Publishers need to think about the user’s perspective when it comes to content. If your website has poor quality articles, little to no independent or unique content and contains a lot of grammatical errors, the user will navigate away from the page within seconds. Not to mention the fact that they probably won’t perform well from an SEO perspective or generate any traffic.
The average time on a page and session length will be very low while the bounce rate will be very high. If there’s nothing to capture the user’s attention on the page, or they can’t understand what you’re trying to say, they will leave. This is awful for user engagement, and it’s precisely what advertisers don’t want. If they advertise at all on a website like that, they’ll pay rock bottom rates.
Think about the articles on your site. Are they a good read? Are they full of information and well-researched points? Are they entertaining, funny, engaging? Not everyone is a natural writer, but anyone can be interesting when talking about a subject that they’re passionate about.
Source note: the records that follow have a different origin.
First-principles data

| compound | space group | system | measured | method | remark | result |
|---|---|---|---|---|---|---|
| In₄NP₃ | Amm2 | Ru_{In} (next to 4 P), 1 of 16 replaced | - | r²SCAN | - | a 3.984 Å; lattice parameter b 8.050 Å; cell parameter along the c axis 11.27 Å; average of the 4 shortest interatomic distances from the doping site 2.235 Å; relative change in volume per atom -1.641 % |
| ScSH | P-6m2 | Cd_{Sc}, 1 of 8 replaced | - | r²SCAN | - | a 3.533 Å; cell parameter along the c axis 3.544 Å; average of the 3 shortest interatomic distances from the doping site 2.125 Å; relative change in volume per atom 2.452 % |
| TiHfPb₂O₆ | Cm | - | - | r²SCAN | - | a 5.930 Å; lattice parameter b 5.773 Å; cell parameter along the c axis 7.950 Å |
| TiZr₃S₈ | - | nanosheet | - | r²SCAN | - | a 7.263 Å; geometric thickness (center to center of the outermost atoms) 2.917 Å |
| AsP | R-3m | Te_{P}, 1 of 26 replaced | - | r2SCAN+D3(BJ) | - | a 3.555 Å; cell parameter along the c axis 22.26 Å; average of the 3 shortest interatomic distances from the doping site 2.667 Å; relative change in volume per atom 0.975 % |
| KSrNb2O6 | Cmmm | S substituting for O (site 2 of 2), 1 in 18 | - | r²SCAN | - | a 8.387 Å; lattice parameter b 8.024 Å; cell parameter along the c axis 4.007 Å; average of the 2 shortest interatomic distances from the doping site 2.282 Å; relative change in volume per atom 4.109 % |
| CuLa₂Si | R3m | - | - | r²SCAN | - | a 4.213 Å; cell parameter along the c axis 18.55 Å |
| chalcopyrite copper gallium ditelluride | I-42d | As_{Ga}, 1 of 8 replaced | - | r²SCAN | - | a 6.057 Å; cell parameter along the c axis 12.06 Å; average of the 4 shortest interatomic distances from the doping site 2.801 Å; relative change in volume per atom 1.219 % |
| AlIn₅As₄Sb₂ | P3m1 | - | - | r²SCAN | - | a 4.362 Å; cell parameter along the c axis 21.63 Å |
| Pb7HgTe8 | Pmmm | Se substituting for Te (site 1 of 5), 1 in 16 | - | r²SCAN | - | a 4.569 Å; lattice parameter b 6.485 Å; cell parameter along the c axis 18.22 Å; average of the 6 shortest interatomic distances from the doping site 3.146 Å; relative change in volume per atom -1.039 % |
| Si₃CGe₂ | P3m1 | Sn_{Ge} (site 1 of 2), 1 of 8 replaced | - | r²SCAN | - | a 3.681 Å; cell parameter along the c axis 9.151 Å; average of the 4 shortest interatomic distances from the doping site 2.475 Å; relative change in volume per atom 2.506 % |
| cubic Laves phase Rh₂Yb | - | Ir_{Rh}, 1 of 16 replaced | - | GGA-PBEsol | - | a 7.410 Å; average of the 6 shortest interatomic distances from the doping site 2.616 Å; relative change in volume per atom 0.103 % |
| Sn₄ZrS₁₀ | C2/m | - | - | r2SCAN+D3(BJ) | - | a 22.36 Å; lattice parameter b 3.659 Å; cell parameter along the c axis 8.763 Å; calculated density 4.257 g/cc; avg. NN distance rNN 2.562 Å; lattice parameter β (conventional cell) 105.2 deg |
| ZrBaP₂ | R-3m | - | - | r²SCAN | - | a 3.993 Å; cell parameter along the c axis 21.73 Å; calculated density 4.822 g/cc; avg. NN distance rNN 2.830 Å; minimum atomic pair distance r_min 2.712 Å |
| Mo2AlC | R3m | - | - | r²SCAN | - | a 3.000 Å; cell parameter along the c axis 20.32 Å; calculated density 7.262 g/cc; avg. NN distance rNN 2.275 Å; minimum atomic pair distance r_min 2.112 Å |
| TaYN₂ | Pnma | La_{Y}, 1 of 8 replaced | - | r²SCAN | - | a 5.683 Å; lattice parameter b 3.251 Å; cell parameter along the c axis 11.02 Å; average of the 7 shortest interatomic distances from the doping site 2.543 Å; relative change in volume per atom 1.492 % |
| orthorhombic perovskite lanthanum yttriate | - | - | a = 5.89, b = 6.086, c = 8.511 Å (orthorhombic perovskite, Pbnm setting, on the paper's own axes) | GGA-PBEsol | - | a 6.043 Å; lattice parameter b 8.472 Å; cell parameter along the c axis 5.841 Å |
| tin(IV) sulfide | R-3m | - | a = 3.64, c = 53 Å (rhombohedral R-3m) | r2SCAN+D3(BJ) | - | a 3.661 Å; cell parameter along the c axis 53.57 Å |
| Al₅GaAs₄Sb₂ | P2 | - | - | r²SCAN | - | a 5.843 Å; lattice parameter b 5.845 Å; cell parameter along the c axis 9.224 Å |
| SnSi₄ | I-4m2 | Co_{Si} (site 3 of 5), 6.25% Co-doped | - | r²SCAN | - | a 3.981 Å; cell parameter along the c axis 28.06 Å; average of the 4 shortest interatomic distances from the doping site 2.338 Å; relative change in volume per atom -2.079 % |
| InCu₄ | C2/c | Sn_{In}, 1 of 6 replaced | - | r²SCAN | - | a 6.659 Å; lattice parameter b 12.53 Å; cell parameter along the c axis 4.067 Å; average of the 13 shortest interatomic distances from the doping site 2.749 Å; relative change in volume per atom 0.136 % |
| NiCaPN | P4/nmm | - | - | r²SCAN | - | a 3.639 Å; cell parameter along the c axis 8.119 Å; calculated density 4.440 g/cc; avg. NN distance rNN 1.967 Å; minimum atomic pair distance r_min 1.639 Å |
| Ta₂Nb₃V₂C₇ | R3m | N_{C} (site 5 of 7), 4.76% N-doped | - | r²SCAN | - | a 3.114 Å; cell parameter along the c axis 52.99 Å; average of the 6 shortest interatomic distances from the doping site 2.275 Å; relative change in volume per atom 0.196 % |
| Ge₂MnSe₄ | R-3m | - | - | r2SCAN+rVV10 | - | a 3.711 Å; cell parameter along the c axis 38.55 Å |
| RhNiSi4 | C2/m | - | - | r²SCAN | - | a 6.737 Å; lattice parameter b 3.889 Å; cell parameter along the c axis 6.789 Å; calculated density 5.423 g/cc; avg. NN distance rNN 2.357 Å; mean nearest-neighbour (NN) distance of silicon for a coordination number of 4 2.389 Å |
| Pt₄MoW | P4/mmm | - | - | r²SCAN | - | a 2.766 Å; cell parameter along the c axis 11.98 Å; calculated density 19.21 g/cc; avg. NN distance rNN 2.732 Å; minimum atomic pair distance r_min 2.732 Å |
| Hg₄Au₃AgS₄ | P-1 | - | - | GGA-PBEsol | - | a 6.254 Å; calculated density 9.546 g/cc; avg. NN distance rNN 2.354 Å; mean nearest-neighbour (NN) distance of sulfur for a coordination number of 3 2.359 Å |
| Ni3Se4O10Cl2 | C2/m | - | a = 7.17, b = 13.7, c = 5.63 Å (powder, rotation electron diffraction, on the paper's own axes) | HSE | not the ground state | a 7.351 Å; lattice parameter b 13.87 Å; cell parameter along the c axis 5.801 Å; lattice parameter β (conventional cell) 107.6 deg |
| In₂ZnS₂Se₂ | P1 | - | - | r²SCAN | - | a 5.600 Å; lattice parameter b 5.647 Å; cell parameter along the c axis 6.927 Å |
| NiCo₂Y₃ | P4/mmm | - | - | r²SCAN | - | a 3.391 Å; cell parameter along the c axis 10.10 Å; calculated density 6.340 g/cc; avg. NN distance rNN 2.917 Å; minimum atomic pair distance r_min 2.904 Å |
| Li2TaO3 | C2/m | - | - | r²SCAN | - | a 5.231 Å; lattice parameter b 8.788 Å; cell parameter along the c axis 5.238 Å |
| Al₆As₅Sb | Pm | - | - | r²SCAN | - | a 7.055 Å; lattice parameter b 4.075 Å; cell parameter along the c axis 9.978 Å |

Ask friends to read the articles and suggest changes, or even encourage other people to write for your site.

Ad layout

In general, the best layouts allow content and ads to exist in harmony. A wonderful site design doesn’t look so good if it’s littered with ads covering half the viewing area. Similarly, a busy website with a couple of ads buried at the bottom of the page is not going to perform well in terms of ad revenue.
There is no magic formula for how many ads to show on a page, or what types of non-standard display ads to use. Advertisers want to be visible, meaning ads near the top of the page or ads that remain on the page (sliding ads, or sticky/anchor ads) work best. You can also place ads within blocks of text but try not to overdo it.  We’ve all seen webpages where we have more ads than actual content, to the extent that sometimes you can miss a paragraph of text entirely. This will turn off users, and revenue will fall in the long term.